I18nFirstLetter

From W3C Wiki

Usefulness of ::first-letter in non-Latin scripts

Background

The latest working draft of CSS3 Selectors proposes the ::first-letter pseudo-element.

See http://www.w3.org/TR/2005/WD-css3-selectors-20051215/#first-letter

The ::first-letter pseudo-element represents the first letter of the first line of a block, if it is not preceded by any other content (such as images or inline tables) on its line.

It allows that first letter to be styled individually, without markup. It may be used for "initial caps" and "drop caps", which are common typographical effects in text in Latin script.

We commented to the CSS Working Group that they need to define 'letter' more carefully, and proposed that they specify that 'letter' equates to 'default grapheme cluster', as described in the Unicode Standard Annex #29.

See http://www.unicode.org/reports/tr29/#Grapheme_Cluster_Boundaries

(A rough and ready explanation of this is that base characters and any following combining characters are styled together. So

0065: e LATIN SMALL LETTER E + 0301: ́ COMBINING ACUTE ACCENT

would be handled as a single letter.)

We also suggested that implementors should then be encouraged to provide tailored algorithms on a per language basis to cope with anomolies, particularly such as may occur in non-Latin scripts.

Here are some initial questions:

[1] Are there scripts that would never use this approach?

[2] We mention 'initial caps' and 'drop caps' above. What other types of styling would be commonly applied in other scripts if this feature were available?

[3] What script features would cause difficulties, eg syllabic groupings (see the example of indic script example below), ligatures, cursive text (eg. Arabic, Urdu, etc.), and how would the script normally deal with them?

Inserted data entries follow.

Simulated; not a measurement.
{"formula": "RhZnGa4", "space_group": "I4/mcm", "property": "Bader charges", "method": {"name": "r²SCAN, with Bader's analysis of the density", "program": "our DFT code", "known_error": "In our tests on over 100 crystals, our DFT code's and VASP's mean charges of an element differed by 0.01 e in the median, and by about 0.3 e at most, in perchlorates, where our DFT code's match a calculation with all the electrons."}, "notes": ["A Bader charge is not an oxidation state: in a salt it's usually smaller, and in an alloy it also counts how the atoms share the space.", "Our own script averages the atoms' charges, and gives any maximum of the density on a bond between two like atoms of a non-metal or metalloid to those atoms.", "Electrons between the atoms, as in an electride, count as an atom's unless the density has a maximum there."], "structure": {"cell": {"a": 6.274, "c": 9.888}, "sites": [["Rh", "4a", 0, 0, 0.25], ["Zn", "4c", 0, 0, 0], ["Ga", "16l", 0.1509, 0.6509, 0.1401]], "relaxed_in": "r²SCAN", "starting_structure": "a calculated one from the Alexandria database"}, "values": {"mean_charges_e": {"Rh": -1.03, "Zn": 0.23, "Ga": 0.2}, "mean_basin_volumes_Å3": {"Rh": 18.2, "Zn": 13.7, "Ga": 16.3}}, "ground_state": {"method": "r²SCAN", "program": "our DFT code", "energy_above_hull_meV_per_atom": 29, "magnetic_order": "none"}, "run_times": {"this_property": ["Our DFT code, r²SCAN single point with Bader charges (12 atoms, 8×8×8 k-mesh): 46 s on 4 vCPUs (AMD EPYC)."]}}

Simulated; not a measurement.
{"formula": "NaCuNi2F8", "space_group": "Cmmm", "property": "magnetic ground state among collinear orders", "method": {"name": "r²SCAN+U (U = 2.4 eV on Ni)", "program": "dft", "known_error": "On oxides and halides with a U in our tests, it told rightly whether a magnet has a net moment or is an antiferromagnet in 158 of 184, missed measured ordered moments by 0.3 μB on average, and gave an order to 10 of 11 that really have none. Its competing phases and elements may have used any of our builds. Put on one zero, their energies agreed within 0.13 meV per atom in nine of ten, but about one magnetic run in fifty ended in another state."}, "notes": ["The moments are spins alone, and a site's is that within a sphere whose radius is about 0.4 of its atom's shortest bond.", "A label such as F2 counts that element's sites, in the structure's order."], "caution": "Some of these results are doubtful; see the notes after them.", "values": {"magnetic_order": "antiferromagnetic", "kind_of_order_is_decided_in_this_method": true, "net_moment_μB_per_formula_unit": 0.0, "site_moments_μB": {"Cu": [1.15, -1.15], "Ni": [1.68, -1.68], "F2": [0.06, -0.06], "F3": [0.09, -0.09]}, "list_of_orders": [{"order": "the ground state's order (spins opposed in half of the Ni–Ni pairs at 3.13 Å, all of the Cu–Ni pairs at 3.64 Å, all at 3.67 Å and none of the Cu–Cu pairs at 4.73 Å)", "energy_meV_per_magnetic_atom": -108}, {"order": "Cu opposed to Ni (spins opposed in none of the Ni–Ni pairs at 3.13 Å, all of the Cu–Ni pairs at 3.64 Å, all at 3.67 Å and none of the Cu–Cu pairs at 4.73 Å)", "energy_meV_per_magnetic_atom": -106}, {"order": "spins opposed in half of the Ni–Ni pairs at 3.13 Å, all of the Cu–Ni pairs at 3.64 Å, none at 3.67 Å and all of the Cu–Cu pairs at 4.73 Å", "energy_meV_per_magnetic_atom": -76}, {"order": "spins opposed in all of the Ni–Ni pairs at 3.13 Å, half of the Cu–Ni pairs at 3.64 Å, half at 3.67 Å and all of the Cu–Cu pairs at 4.73 Å", "energy_meV_per_magnetic_atom": -61}, {"order": "parallel spins", "energy_meV_per_magnetic_atom": 0}]}, "structure": {"cell": {"a": 6.565, "b": 6.679, "c": 6.217}, "sites": [["Na", "2a", 0, 0, 0], ["Cu", "2d", 0, 0, 0.5], ["Ni", "4l", 0, 0.5, 0.2512], ["F", "4i", 0, 0.319, 0], ["F", "4j", 0, 0.2939, 0.5], ["F", "8o", 0.2014, 0, 0.2828]], "relaxed_in": "r²SCAN+U (U = 2.4 eV on Ni)", "starting_structure": "a calculated one from the Alexandria database"}, "ground_state": {"method": "r²SCAN+U", "program": "dft", "energy_above_hull_meV_per_atom": 20}, "notes_on_the_results": {"notes": ["By their coarse meshes of k-points, the list's energies can be several meV off.", "The crystal's relaxation began in space group P2/m with 12 atoms in the primitive cell, and ended within 0.03 Å of the higher symmetry of space group Cmmm.", "Spins are parallel out to 3.09 Å, and opposed in all of the Ni–Ni pairs at 3.12 Å and in all of the Cu–Ni pairs at 3.63 Å. The spins form alternating (001) layers, 1.6 to 3.1 Å apart. The pairs that F bridges at over 140° are Cu–F–Ni at 3.63 Å (140°), all opposed.", "This is the lowest state found from 19 collinear starts. The list's distances and energies, per Cu or Ni atom, are from rougher runs with fewer k-points, on the structure relaxed from parallel spins. With the two compared states relaxed and with the full k-points, this state lies 120 meV per Cu or Ni atom below parallel spins. The list leaves out further states, from −74 up.", "The crystal has moments on Cu, which has no U, and in our tests on such compounds the gap in r²SCAN+U was typically a third of HSE06's."]}}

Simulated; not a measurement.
{"formula": "Sc5MgZr4", "space_group": "P4/mmm", "property": "plasma frequency and Fermi velocity", "method": {"name": "r²SCAN", "program": "The DFT code and BoltzTraP2 26.3.1", "known_error": "In our tests on 28 metals, its plasma frequencies missed the measured ones by 13% in the median and were mostly too high, most of all in the magnets Fe and FeSn, at 1.7 and 2.6 times the measured."}, "notes": ["BoltzTraP2 interpolated the bands from 2163 irreducible k-points. The sums over the Fermi surface are at 300 K, without spin–orbit coupling. The plasma frequency is Drude's, unscreened. All electrons are taken to have one mean free path λ, which isn't calculated. Correlations that make electrons heavier are left out.", "These are the figures of the magnetic order that is given, and can change much with that order."], "caution": "The crystal's structure or ground state is in some doubt; see the notes after the results.", "structure": {"cell": {"a": 3.232, "c": 22.781}, "sites": [["Sc", "1a", 0, 0, 0], ["Sc", "2g", 0, 0, 0.1997], ["Sc", "2g", 0, 0, 0.3986], ["Mg", "1d", 0.5, 0.5, 0.5], ["Zr", "2h", 0.5, 0.5, 0.1007], ["Zr", "2h", 0.5, 0.5, 0.3036]], "relaxed_in": "r²SCAN", "starting_structure": "a calculated one from the Alexandria database"}, "values": {"plasma_frequency_eV": 2.76, "rms_fermi_velocity_1e5_m_per_s": 2.53, "resistivity_times_mean_free_path_1e-16_ohm_m2": 18.7, "lowest_plasma_frequency_eV": 1.25, "highest_plasma_frequency_eV": 3.26, "resistivity_times_mean_free_path_along_best_axis_1e-16_ohm_m2": 13.5, "resistivity_times_mean_free_path_along_worst_axis_1e-16_ohm_m2": 79.1}, "ground_state": {"method": "r²SCAN", "program": "dft", "energy_above_hull_meV_per_atom": 41, "magnetic_order": "antiferromagnetic", "kind_of_order_is_decided_in_this_method": false}, "notes_on_the_results": {"notes": ["The plasma frequency is 3.26 eV in the ab plane and 1.25 along c, with a root mean square of 2.76. On their own k-mesh, these sums have 1.08 states per eV and atom at the Fermi level.", "The resistivity times λ is 13.5 × 10⁻¹⁶ Ω m² in the ab plane and 79.1 along c, with a harmonic mean of 18.7.", "The remaining notes are on the crystal's structure and ground state.", "The magnetic order is undecided, since the lowest states are too close to rank with confidence. DFT often gives a metal weak moments that the real one lacks, so this one's may not be real."]}, "run_times": {"this_property": ["r²SCAN single point with band energies, 16 runs (20 atoms, 242 k-points, spin-polarised): from 86 s (bands at 36 k-points) to 4.1 min (bands at 320 k-points) on 16 vCPUs (AMD EPYC), summing to 51 min.", "BoltzTraP2, band interpolation and Boltzmann transport, 6 runs (20 atoms): from 5 s (50 bands, 36 irreducible k-points) to 45 s (52 bands, 2,163 irreducible k-points) on 4 vCPUs (AMD EPYC), summing to 96 s.", "Together these used 14 vCPU-hours."]}}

Please send your comments to www-international @ w3.org Archive: http://lists.w3.org/Archives/Public/www-international/


What follows are some examples of questions that spring to mind.

SYLLABIC INDIC SCRIPTS

In the Hindi word स्थिति ('sthiti') the sequence of characters in the first syllable is as follows in memory:

0938: स DEVANAGARI LETTER SA 094D: ् DEVANAGARI SIGN VIRAMA 0925: थ DEVANAGARI LETTER THA 093F: ि DEVANAGARI VOWEL SIGN I

The displayed text, however, is sthiti.gif

The first syllable of the word 'sthiti' in Hindi, showing the positions of the characters after display.

Note how the vowel sign appears to the left of the first character, not the third.

The default grapheme clusters here are, I believe, 0938+094D, then each of the following two characters.

Would Devanagari-based languages use special styling for initial syllables? If so, would they actually apply the styling to the vowel sign alone, or to the whole syllable?

LIGATURES

If a script styles the 'first letter', but that letter is part of a ligature (ie. a single glyph representing more than one underlying character), would it be ok to split the ligature, or should the other characters that compose the ligature also be styled?

CURSIVE SCRIPTS

Since Arabic and Mongolian letters in a word are normally joined, has first letter styling been used at all in these scripts?

CHINESE, JAPANESE, KOREAN

Do languages using these scripts do first letter styling?

RUSSIAN, GREEK, ARMENIAN, etc.

Is first letter styling common practise in these scripts too?